Getting Along: The Objective and the Subjective in Mapping

In my morning reading I came across the following argument: people in fields where there isn’t a lot of debate about what the “right answer” is (e.g., math, chemistry) are nicer to one another than those in fields that are 100% subjective (e.g., art, architecture, music). In the fields that are 100% subjective, the only way to make your mark is to have an outsized ego, so the argument went, because a holier-than-thou stance on critique is the only way to get people behind your opinions. Loud and obnoxious wins in these fields. The corollary is that subjective fields of study are more competitive and less collegial than non-subjective fields of study.

Since our formula for map making is somewhere along the lines of

A Good Map = 0.5x + 0.5y, where

x = subjective items (aesthetic, feel, fashion, staleness, communicative ability, interpretation of data etc.)

y = objective items (projection accuracy, data precision and accuracy, spelling, normalization, etc.)

It stands to follow that we cartographers are justified in being 50% rude and 50% friendly to each other.*

Thinking back to some of my first attempts at public map making, here’s how this would break down. The subjective map critique would have been something like: I know Kitsap County is an awkward shape to map, but maybe you could do something different to make it more interesting. Tan for the land and light blue for the water, wow, how original! The roads look like the tentacles of an octopus. Those are some ugly suckers.

The objective critique would have gone more like this: The road shield images didn’t go through and the map has big red Xs where they should be. The color saturation on the water fades at the end of the map because the ink was starting to run out.**

Broadening the discussion from my sophomoric disasters to more general concepts, we have:

The Subjective Map Critique: Is the map a mess? In other words, are there so many extraneous details such as ridiculously thick feature boundaries, too many leader lines, a legend as long as an essay? Are there  harshly clashing colors, misleading colors, or out-of-fashion colors? Is there not enough information? Is the map boring? Is it confusing?

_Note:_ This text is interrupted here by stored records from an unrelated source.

DFT results

[DFT (r2SCAN)] tetragonal Zr2Rh (I4/mmm): density = 8.20 g cm⁻³, decomposition energy ΔEd (compound minus competing phases) = -3 meV per atom, E_coh per atom = 6.20 eV per atom, DOS(EF) = 0.73 per eV per atom
[DFT (r2SCAN)] hexagonal Lu6WBi2 (P-62m): density = 11.31 g cm⁻³, decomposition energy ΔEd (compound minus competing phases) = -15 meV per atom, E_coh per atom = 4.70 eV per atom, DOS(EF) = 0.18 per eV per atom
[DFT (r2SCAN)] triclinic Cu2C3S3 (P-1): density = 3.65 g cm⁻³, decomposition energy ΔEd (compound minus competing phases) = 177 meV per atom, E_coh per atom = 4.91 eV per atom, DOS(EF) = 0.14 per eV per atom
[r2SCAN+U] orthorhombic YMoO3 (Pnma): density = 6.25 g cm⁻³, decomposition energy ΔEd (compound minus competing phases) = -22 meV per atom
[r2SCAN+rVV10] antiperovskite La3InN (Pm-3m): density = 6.76 g cm⁻³, decomposition energy ΔEd (compound minus competing phases) = -75 meV per atom, E_coh per atom = 5.09 eV per atom, DOS(EF) = 0.44 per eV per atom; vs measured: density 6.821 g/cm³ (cubic, calculated from X-ray lattice parameter)
[DFT (r2SCAN)] tetragonal ScZn15Ge16P32 (I-4): density = 4.10 g cm⁻³, decomposition energy ΔEd (compound minus competing phases) = 37 meV per atom, E_coh per atom = 3.36 eV per atom
[r2SCAN+rVV10] triclinic SrV4O10 (P-1): density = 3.97 g cm⁻³, decomposition energy ΔEd (compound minus competing phases) = -2 meV per atom, E_coh per atom = 6.14 eV per atom
[DFT (r2SCAN)] triclinic CuNi9O10 (P-1): density = 6.89 g cm⁻³, decomposition energy ΔEd (compound minus competing phases) = 23 meV per atom, E_coh per atom = 4.81 eV per atom
[r2SCAN+rVV10] Sr3Hf2O7 (Pbcn): density = 7.01 g cm⁻³, decomposition energy ΔEd (compound minus competing phases) = 10 meV per atom, E_coh per atom = 6.85 eV per atom
[DFT (PBEsol)] hexagonal LaPd2Ga3 (P6/mmm): density = 8.66 g cm⁻³, decomposition energy ΔEd (compound minus competing phases) = 16 meV per atom, DOS(EF) = 0.40 per eV per atom
[DFT (r2SCAN)] monoclinic As2TeSe2 (C2/m): density = 5.24 g cm⁻³, decomposition energy ΔEd (compound minus competing phases) = 14 meV per atom, E_coh per atom = 2.70 eV per atom
[r2SCAN+D4] Bi(TeO3)I (P21/c): density = 6.71 g cm⁻³, decomposition energy ΔEd (compound minus competing phases) = -8 meV per atom
[r2SCAN+rVV10] hexagonal SrPd5 (P6/mmm): density = 9.39 g cm⁻³, decomposition energy ΔEd (compound minus competing phases) = -5 meV per atom, E_coh per atom = 4.39 eV per atom, DOS(EF) = 0.85 per eV per atom; vs measured: density 9.266 g/cm³ (Cu5Ca type)
[DFT (r2SCAN)] monoclinic Hf4BN2 (C2/m): density = 12.72 g cm⁻³, decomposition energy ΔEd (compound minus competing phases) = 62 meV per atom, E_coh per atom = 7.27 eV per atom, DOS(EF) = 0.30 per eV per atom
[DFT (r2SCAN)] orthorhombic Pb3TiO6 (Cmc2_1): density = 8.21 g cm⁻³, decomposition energy ΔEd (compound minus competing phases) = 105 meV per atom, E_coh per atom = 4.74 eV per atom
[r2SCAN+rVV10] tetragonal Cu3GaTe4 (I-42m): density = 6.24 g cm⁻³, decomposition energy ΔEd (compound minus competing phases) = 5 meV per atom, E_coh per atom = 3.37 eV per atom, DOS(EF) = 0.61 per eV per atom
[r2SCAN+rVV10] SrHg2 (P6/mmm): density = 9.75 g cm⁻³, decomposition energy ΔEd (compound minus competing phases) = -48 meV per atom, E_coh per atom = 1.71 eV per atom, DOS(EF) = 0.55 per eV per atom
[DFT (r2SCAN)] orthorhombic LiInGeO4 (Pnma): density = 5.25 g cm⁻³, decomposition energy ΔEd (compound minus competing phases) = -10 meV per atom, E_coh per atom = 4.72 eV per atom
[DFT (r2SCAN)] orthorhombic Cs2NiAs2 (Cmcm): density = 4.86 g cm⁻³, decomposition energy ΔEd (compound minus competing phases) = -34 meV per atom, E_coh per atom = 2.90 eV per atom
[DFT (r2SCAN)] YB (R-3m): density = 4.80 g cm⁻³, decomposition energy ΔEd (compound minus competing phases) = 56 meV per atom, E_coh per atom = 5.57 eV per atom, DOS(EF) = 0.83 per eV per atom
[DFT (PBEsol)] orthorhombic NbPt3 (Pmmn): density = 18.31 g cm⁻³, decomposition energy ΔEd (compound minus competing phases) = -77 meV per atom, DOS(EF) = 0.61 per eV per atom
[r2SCAN+rVV10] rhombohedral Sc3CuO (R-3c): density = 4.51 g cm⁻³, decomposition energy ΔEd (compound minus competing phases) = -65 meV per atom, E_coh per atom = 5.43 eV per atom, DOS(EF) = 0.15 per eV per atom
[DFT (r2SCAN)] CoNiSi4 (Fd-3m): density = 5.05 g cm⁻³, decomposition energy ΔEd (compound minus competing phases) = -10 meV per atom, E_coh per atom = 5.09 eV per atom, DOS(EF) = 0.18 per eV per atom
[DFT (r2SCAN)] cubic SmPt3S4 (Pm-3n): density = 9.63 g cm⁻³, decomposition energy ΔEd (compound minus competing phases) = 69 meV per atom, DOS(EF) = 0.41 per eV per atom
[r2SCAN+U] Y7NbMo8F48 (P-1): density = 3.67 g cm⁻³, decomposition energy ΔEd (compound minus competing phases) = 62 meV per atom
[r2SCAN+rVV10] A15 Ti3Ir: density = 8.98 g cm⁻³, decomposition energy ΔEd (compound minus competing phases) = -26 meV per atom, E_coh per atom = 6.19 eV per atom, DOS(EF) = 0.94 per eV per atom
[DFT (r2SCAN)] monoclinic Au3GaAl2 (P2_1/m): density = 11.48 g cm⁻³, decomposition energy ΔEd (compound minus competing phases) = 7 meV per atom, E_coh per atom = 3.72 eV per atom, DOS(EF) = 0.23 per eV per atom
[DFT (r2SCAN)] monoclinic K3SiS3 (C2/m): density = 2.08 g cm⁻³, decomposition energy ΔEd (compound minus competing phases) = -11 meV per atom, E_coh per atom = 3.64 eV per atom
[r2SCAN+rVV10] tetragonal Cd4MnTe5 (I-4): density = 5.59 g cm⁻³, decomposition energy ΔEd (compound minus competing phases) = 7 meV per atom, E_coh per atom = 2.63 eV per atom
[DFT (r2SCAN)] La3Co2B2N3 (I4/mmm): density = 7.14 g cm⁻³, decomposition energy ΔEd (compound minus competing phases) = 23 meV per atom, E_coh per atom = 5.88 eV per atom, DOS(EF) = 0.23 per eV per atom
[DFT (r2SCAN)] monoclinic Ca3PbTi4O12 (Pm): density = 5.13 g cm⁻³, decomposition energy ΔEd (compound minus competing phases) = 19 meV per atom, E_coh per atom = 6.30 eV per atom
[DFT (r2SCAN)] TmNi2Si2 (I4/mmm): density = 7.89 g cm⁻³, decomposition energy ΔEd (compound minus competing phases) = -58 meV per atom, DOS(EF) = 0.60 per eV per atom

The Objective Map Critique: Are the color connotations correct for the audience? In western countries, for example, red is used most often to mean “bad” or “a lot.” Don’t use red to demarcate areas where the habitat for a fluffy-cute animal that everyone wants to save is located. Do the interactive components, if any, actually work? Do they include the information promised? For example, a recent digital map I viewed confusingly had social media links under the headline “legend.” Is the spelling correct? Is the projection reasonable? Was normalization of thematic data that has a strong population component included and described? And so on.

When critically reviewing your own work and that of others, you must think in both the objective terms and the subjective terms. Indeed, judging criteria for map contests is often broken out into these two categories, even if they aren’t expressly labeled as such. Often, the criteria include one or two elements of objective ratings and 3-4 elements of subjective ratings. Why the subjective gets more weight in these contests is an interesting question. We assume that the subjective is where the major differences are going to be when judging cream-of-the-crop maps. When judging run-of-the-mill*** maps, however, these should be given equal weighting.



**A short list because I’m a scientist, of course there wasn’t anything else objectively wrong…

***These idioms “run the gamut” from farm to factory.

  1. #1 by Kenneth Field on December 10, 2013 - 3:25 pm

    Nicely framed! The answer, as you point out, is that both objective and subjective work in harmony when done properly…but a potentially bigger issue arises not from who does the critique and their ego, but rather the ego of the person on the receiving end who rarely sees beyond it being some sort of personal character assassination. If they do it’s usually to just deflect the critique as being unwelcome and unhelpful. People are so rarely accepting of critique in whatever form it takes. Some shrug it off. Some get very defensive. Some get quite abusive. I see this a lot. There’s also some sort of negative correlation between the arrogance of such people and the quality of their work. Another formula perhaps?